Open seananderson opened 6 years ago

seananderson commented 6 years ago

Should be fairly quick and easy. Would make posting code much easier. Probably best to keep hosting on GitHub to maintain same URL. Happy to help someone with this.

prosoitos commented 6 years ago

What about using .Rmd rather than .md as the post default format? GitHub pages is powered by Jekyll and R code blocks will be rendered in the html. I guess Hugo will allow other cool features (nice css, etc.), but as for posting code, I think the current system would already work with .Rmd files... no?

(That said, if you want to set it in blogdown, I would be happy to help to learn the tool).

prosoitos commented 6 years ago

I guess, the info is all out there and well explained.

http://amber.rbind.io/blog/2016/12/19/creatingsite/

https://bookdown.org/yihui/blogdown/

seananderson commented 6 years ago

R markdown and even highlighted code chunks aren’t supported (by default) with Jekyll. blogdown now exists and takes care of rendering R markdown to markdown locally and automatically. By default, blogdown works with Hugo. I recently switched my website from Jekyll to Hugo/blogdown. Should be very easy in this case since I don’t think we care about translating the theme — just the content. With the current set up it’s definitely a bit of a pain to include highlighted code let alone render R output.

prosoitos commented 6 years ago

I see. I write in emacs org mode with my own css file, so my syntax highlighting is already embedded in the html I push to GitHub. So I didn't realize that about Jekyll.

prosoitos commented 5 years ago

Hi Sean. Better late than never... :stuck_out_tongue:

I just learnt how to use Hugo and am in the middle of building my website with it. Since I am deep in this, I am now happy to take on this task (unless you are now using another website engine and your recommendations on what to use have changed. I am very happy with Hugo so far, but feel free to throw advice of course if you have moved on to something else that you like more).

I am deploying my website on netlify, which I find a lot nicer than github pages and which plays extremely well with Hugo.

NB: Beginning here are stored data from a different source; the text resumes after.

Formula; Symmetry; System; Theory; Remark; Result; experiment
COS; R3m; at 4.5 GPa; rVV10; without LO-TO splitting; highest optical phonon frequency at Γ 1958 cm^-1; COS (R3m): highest zone-centre phonon = 2004 cm⁻¹ (film, 65 K, infrared transmission at normal incidence)
La2Pt4InPb3; P-4m2; on the lattice of La2Pt4InSn3; r²SCAN; -; "mean nearest-neighbour distance 2.809 Å; mean first-shell distance at the Pb site 2.675 Å"; -
CaF2; Fm-3m; +3% biaxial strain in the (110) plane, other dimensions held; SCAN+rVV10; -; "direction-averaged hole mass mh (harmonic mean) 2.062 m_e; E_strain 15.48 meV atom⁻¹; direction-averaged in-plane stress σip (positive for tension) 5.817 GPa"; -
Mn4FeRu3Ni4Ga4; P-43m; -0.75% uniaxial strain along [111]; r²SCAN; -; "density of states N(E) averaged over approximately EF ± 0.4 eV 0.510 states/eV per atom; electron spin polarization in an energy window around EF 63.14 %; maximum atom-resolved spin moment 3.419 μ_B; E_strain 0.694 meV atom⁻¹; uniaxial stress (+ tensile, − compressive) -2.448 GPa"; -
ordered Sn₀.₅Si₆.₅Pb; P4̄2m, No. 111; under biaxial strain of -1.2% in the (001) plane; SG4; -; "E_strain 2.677 meV atom⁻¹; direction-averaged in-plane stress σip (positive for tension) -1.599 GPa"; -
Hf₂NbSe₂Te₄; P3m1, No. 156; -; r²SCAN+D3(BJ); -; density of states N(E) averaged over approximately EF ± 0.2 eV 0.371 states/eV per atom; -
FePSe; P2₁/c, No. 14; +0.75% strain applied along the [001] axis; PBEsol; doubtful: the gap is so narrow that the bands may be inverted; me* 1.98 m_e; -
HgMn6Te7; I-4m2; -; r²SCAN; -; formation energy per atom -0.50 eV/atom; -
silver(I) dicyanamide; Pnma, No. 62; (100) biaxial strain, ε∥ = +2.4%, ε⊥ = 0; PBEsol; doubtful; direction-averaged hole mass mh (harmonic mean) 1.213 m_e; -
Rb₃RhH₆; Fm3̄m, No. 225; 1.5 GPa; r²SCAN; -; me* 0.56 m_e; -
SnGe4SiN8; Pm; +3.6% shear strain between [100] and [010]; PBEsol; -; calculated band gap 1.90 eV; -
RbCuMgS₂; Cmme, No. 67; -; PBEsol; -; "Hill shear modulus 9.88 GPa; E_Hill 26.28 GPa; Poisson's ratio (Hill) 0.330; speed of sound (longitudinal, polycrystalline) 3.410 km s⁻¹; aggregate shear-wave velocity VS 1.718 km s⁻¹"; -
AuPd₂CuSn₂; P3m1, No. 156; +0.5% strain applied along the [11̄00] axis; r²SCAN+D3(BJ)+SOC; -; "density of states N(E) averaged over approximately EF ± 0.2 eV 0.285 states/eV per atom; E_strain -0.045 meV atom⁻¹; uniaxial stress (+ tensile, − compressive) -0.819 GPa"; -
MnRu₅; Amm2, No. 38; in the MnFe₅ lattice; BEEF-vdW; -; density of states N(E) averaged over approximately EF ± 0.2 eV 0.645 states/eV per atom; -
CsHg₂P; I4₁/amd, No. 141; -; HSE06; -; density of states N(E) averaged over approximately EF ± 0.2 eV 0.426 states/eV per atom; -
ordered Li₀.₅Na₀.₅AlSe₂; Amm2, No. 38; -; PET-OMAD-S (machine-learned potential); -; volume per atom 24.8 Å³ per atom; -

So I plan on doing the same for Stats Beerz, unless you object. I think that I need to be one of the owners of Stats Beerz to set it up. Would you consider adding me to that list? (unless you have an issue with this of course). I am currently external collaborator which only gives me partial permissions.

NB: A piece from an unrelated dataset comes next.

First-principles data

r2SCAN meta-GGA predicts that Ti₆AgIn₅ in Cmmm has an electrons per atom (filled shells, Ti 3d) of 2.9, a band centre from the Fermi level (filled shells, Ti 3d) of -1.69 eV, an electrons per atom (filled shells, Ag 4d) of 9.7, a band centre from the Fermi level (filled shells, Ag 4d) of -5.34 eV, an electrons per atom (filled shells, In 5s) of 1.1 and a band centre from the Fermi level (filled shells, In 5s) of -6.43 eV. r²SCAN with spin–orbit coupling predicts that HfZrFeIr in F-43m has an orbital moments (spins along a, Hf) of -0.024 μB, an orbital moments (spins along a, Zr) of -0.024 μB, an orbital moments (spins along a, Fe) of 0.015 μB and an orbital moments (spins along a, Ir) of 0.031 μB.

prosoitos commented 5 years ago

Probably best to keep hosting on GitHub to maintain same URL.

Oops. Just saw that. Netlify is really much nicer to play with. Super easy to deploy from master while allowing to test locally before deployment, site is deployed instantly as soon as you push, no need to delete /public before redeploying (and no git micmac), etc. Even Yihui Xie swears by it.

And netlify allows redirects so I can set one up from the old url.

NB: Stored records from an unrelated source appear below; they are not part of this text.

formula & space group & functional & V/N [Å3/atom] \\
\hline
CdHgGeSiP$_4$ & I$\bar{4}$, no. 82 & BEEF-vdW & 23 \\
HfPdGa$_2$ & Pnma, no. 62 & r²SCAN & 16 \\
FeMnCo$_2$Ni$_8$ & P$\bar{3}$1m, no. 162 & HSE & 12 \\
SrCa$_2$Ni$_9$ & R$\bar{3}$m, no. 166 & r²SCAN & 15 \\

prosoitos commented 5 years ago

Got an email from Pascale. No pressure if you don't want to move to netlify. I first deployed my Hugo-powered website to Github pages, then read this blog from Yihui Xie https://yihui.name/en/2017/06/netlify-instead-of-github-pages/, and several posts from others, tried netlify and thought that it was an absolute breathe and much nicer/simpler/easier. And since the old url would keep working with the redirect, I thought that it'd be a good idea. But I am of course open to objections! And if your own website is on Github pages and that you are happy with the workflow pushing commits to the site, I am open to learning from you. Yihui Xie's post may not be up to date anymore. I did find that pushing to the Github pages was certainly quite tedious when I first set up my site this way (set up is more complex, have to write a script to delete /public before redeploying, etc.). Netlify is utterly easy: you push to Github and it deploys the site instantly. You can also very easily test your site locally before pushing.